Passera, Pablo R April 28, 2009, 1:35 p.m. UTC | #1
Hello Andrea,

I have applied the patch to kvm and userland, but, when I tried to port the host kernel patch I noticed that the changes were over the file e820.c. However, on kernel 2.6.26 there are two e820 files, e820_32.c and e820_64.c and most of the changes maps on the e820_64.c file. So, I have a couple of questions if you don't mind:

- Against which kernel version was this patch generated?
- Did you try this on a 32 or 64 bits system?

Thanks,
Pablo

>-----Original Message-----
>From: Andrea Arcangeli [mailto:aarcange@redhat.com]
>Sent: Monday, April 27, 2009 2:43 PM
>To: Passera, Pablo R
>Cc: kvm@vger.kernel.org
>Subject: Re: [PATCH] reserved-ram for pci-passthrough without VT-d
>capable hardware
>
>Hello Pablo,
>
>On Mon, Apr 27, 2009 at 11:00:51AM -0600, Passera, Pablo R wrote:
>> Andrea,
>>         We are working with embedded hardware that does not have
>>VT-d and we need 1-1 mapping. I wonder which is the status of this
>>patch. Have you continued updating it with the latest KVM version?
>
>Sorry to say but it isn't updated to latest KVM and latest
>mainline. Porting normally should be easy. I attached last versions.
>
>> Since you mentioned this ;), I take opportunity to add that those
>> embedded usages are the ones that are totally fine with the compile
>> time passthrough-guest-ram decision, instead of a boot time
>> decision. Those host kernels will likely have RT patches (KVM works
>> great with preempt-RT indeed) and in turn the compile time ram
>> selection is the least of their problems as you can imagine ;). So you
>> can see my patch as an embedded-build option, similar to "Configure
>> standard kernel features (for small systems)" and no distro is
>> shipping new kernels with that feature on either.
>>
>> Than if we decide 1:1 should have larger userbase instead of only the
>> people that knows what they're doing (i.e. 1:1 guest can destroy
>> linux-hypervisor) we can always add a bit of strtol parsing to 16bit
>> kernelloader.
>
>Agreed!
--
To unsubscribe from this list: send the line "unsubscribe kvm" in
the body of a message to majordomo@vger.kernel.org
More majordomo info at  http://vger.kernel.org/majordomo-info.html
Andrea Arcangeli April 28, 2009, 6:06 p.m.
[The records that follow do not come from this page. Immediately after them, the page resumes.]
With WC, we obtain for MgZrN2 (R-3m) a theoretical band gap of 1.03 eV.
Calculations on ScTaO4 (P-4m2) with GW (G₀W₀@PBE) yield a theoretical band gap of 3.96 eV.
With DFT-r2SCAN, we obtain for Ba2SbI (P4/mmm, #123) (+2.4% biaxial strain in the (001) plane, other dimensions held) (remark: doubtful) a density of states within about 0.2 eV of the Fermi level of 0.078 states/eV per atom.
With DFT-PBE, we obtain for Zn2SeTe (P3m1, #156) a bulk modulus of 48 GPa.
With AM05, we obtain for brannerite-type CdV2O6 (C2/m) (+3% biaxial strain in the (010) plane) a theoretical smallest direct gap of 2.403 eV.
Calculations on Na2Si2O5 (P4/mmm, #123) with DFT-r2SCAN yield a volume of 9.6 Å³ per atom. When Na2Si2O5 (P21/c) is measured, the volume is 12.80 Å³/atom (diffraction).
Calculations on NaFeN (P6_3mc, #186) (+1% biaxial strain in the (10-10) plane, other dimensions held) with PET-OMat-S+D3(BJ) (machine-learned potential) (remark: without LO-TO splitting) yield a highest zone-center phonon of 622 cm⁻¹.
Calculations on CdHgZnS3 (P3m1) with PET-MAD-S 1.6 (machine-learned potential) yield a formation energy of -0.66 eV per atom.
With MACE-MPA-0 (machine-learned potential), we obtain for CoNi2Cu (Cmmm, #65) a shear modulus (Hill average) of 93.21 GPa, a Young's modulus (Hill average) of 240.8 GPa, a Poisson's ratio (Hill average) of 0.291, a longitudinal speed of sound in a polycrystal of 5.956 km/s, a transverse speed of sound in a polycrystal of 3.231 km/s and an elastic Debye temperature of 480.4 K.
Calculations on NiCl2 (C2/m, #12) with DFT (LDA) (remark: not the ground state) yield a magnetic moment of 0.00 μB per atom.
With MACE-MPA-0 (machine-learned potential), we obtain for Ba2CaTa3O9 (P4/mmm, #123) an elastic constant C44 of 39.83 GPa.
With DFT (LDA), we obtain for Fe2CoNi (P4/mmm, #123) a formation energy of 0.09 eV per atom.
With DFT-PBEsol, we obtain for a sheet of WMoS4 (+3% uniaxial strain in its plane, at right angles to a shortest lattice vector, other dimensions held) a mean distance to the nearest neighbour of 2.399 Å, a height between the outermost atoms of 3.094 Å, a shortest distance from W to its first shell of neighbours of 2.401 Å and a longest distance from W to its first shell of neighbours of 2.413 Å.
Calculations on Zn2SiO4 (Pbam, #55) with DFT (LDA) yield a theoretical band gap of 2.53 eV. In experiments on Zn2SiO4 (willemite, R-3), the band gap is 5.4 eV.
Calculations on CuBiSbCl (R3m, #160) (at 1 GPa) with DFT (LDA) yield a volume of 27.4 Å³ per atom.
With DFT-PBE, we obtain for β-SiC (at 2 GPa) a lattice constant a of 4.366 Å, a density of 3.200 g/cm³, a mean distance to the nearest neighbour of 1.890 Å, a shortest distance from Si to its first shell of neighbours of 1.890 Å, a longest distance from Si to its first shell of neighbours of 1.890 Å and a change in volume of -0.921 %. In experiments on SiC (3C, F-43m) at ambient pressure, a = 4.36 Å (298 K). In experiments on SiC (β (3C), F-43m) at ambient pressure, the density is 3.21 g/cm³ (293 K).
Calculations on RuFeTe4 (P2/m, #10) (+1% uniaxial strain along [010]) with DFT (LDA) yield a volume of 21.1 Å³ per atom.
With DFT-PBE, we obtain for SnSi2 (C2/m, #12) (+2% uniaxial strain along [001]) a volume of 25.3 Å³ per atom.
Calculations on In2SbBr (P-6m2) (at 1.5 GPa) with PBE+D3(BJ) yield a density of 6.521 g/cm³, a mean distance to the nearest neighbour of 2.938 Å, a shortest distance from Br to its first shell of neighbours of 2.966 Å, a longest distance from Br to its first shell of neighbours of 2.966 Å and a change in volume of -32.74 %.
With DFT-PBE, we obtain for ZnSiN2 (P3m1, #156) a density of 4.681 g/cm³, a mean distance to the nearest neighbour of 1.792 Å, a lattice constant a of 3.073 Å, a lattice constant c of 5.271 Å and a shortest distance from Zn to another atom of 1.958 Å.
With DFT-HSE06, we obtain for NaTiSSe (Pmm2, #25) a magnetic moment of 0.25 μB per atom.
With HSE06@PBE, we obtain for wurtzite BN (+3% uniaxial strain along [11-20], other dimensions held) a theoretical smallest direct gap of 9.554 eV. When BN (hexagonal (h-BN), P63/mmc) is measured, the smallest direct gap is 6.4 eV (film, 300 K, photocurrent spectroscopy).
Calculations on Pt2Pd4GeSi2 (Amm2) (+1.6% uniaxial strain along [001], other dimensions held) with DFT-PBE yield a density of states within about 0.2 eV of the Fermi level of 0.212 states/eV per atom, an energy relative to the unstrained cell of 2.160 meV/atom and a uniaxial stress, positive in tension of 2.865 GPa.
Calculations on InGaO3 (I4/mcm, #140) (at 6 GPa) with PBE0@PBE (remark: doubtful: the pseudopotential, basis or grid may have caused an error) yield a theoretical smallest direct gap of 2.455 eV. Experiment gives InGaO3 (β-Ga2O3 type, C2/m) at ambient pressure a band gap of 3.3 eV (approximate).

UTC | #2
On Tue, Apr 28, 2009 at 07:35:26AM -0600, Passera, Pablo R wrote:
> - Against which kernel version was this patch generated?

I don't remember exactly (I was just using an upstream hg checkout and
I didn't record its hash value) but I think you can go back to when
e820.c was still shared and it'll likely apply and work.

> - Did you try this on a 32 or 64 bits system?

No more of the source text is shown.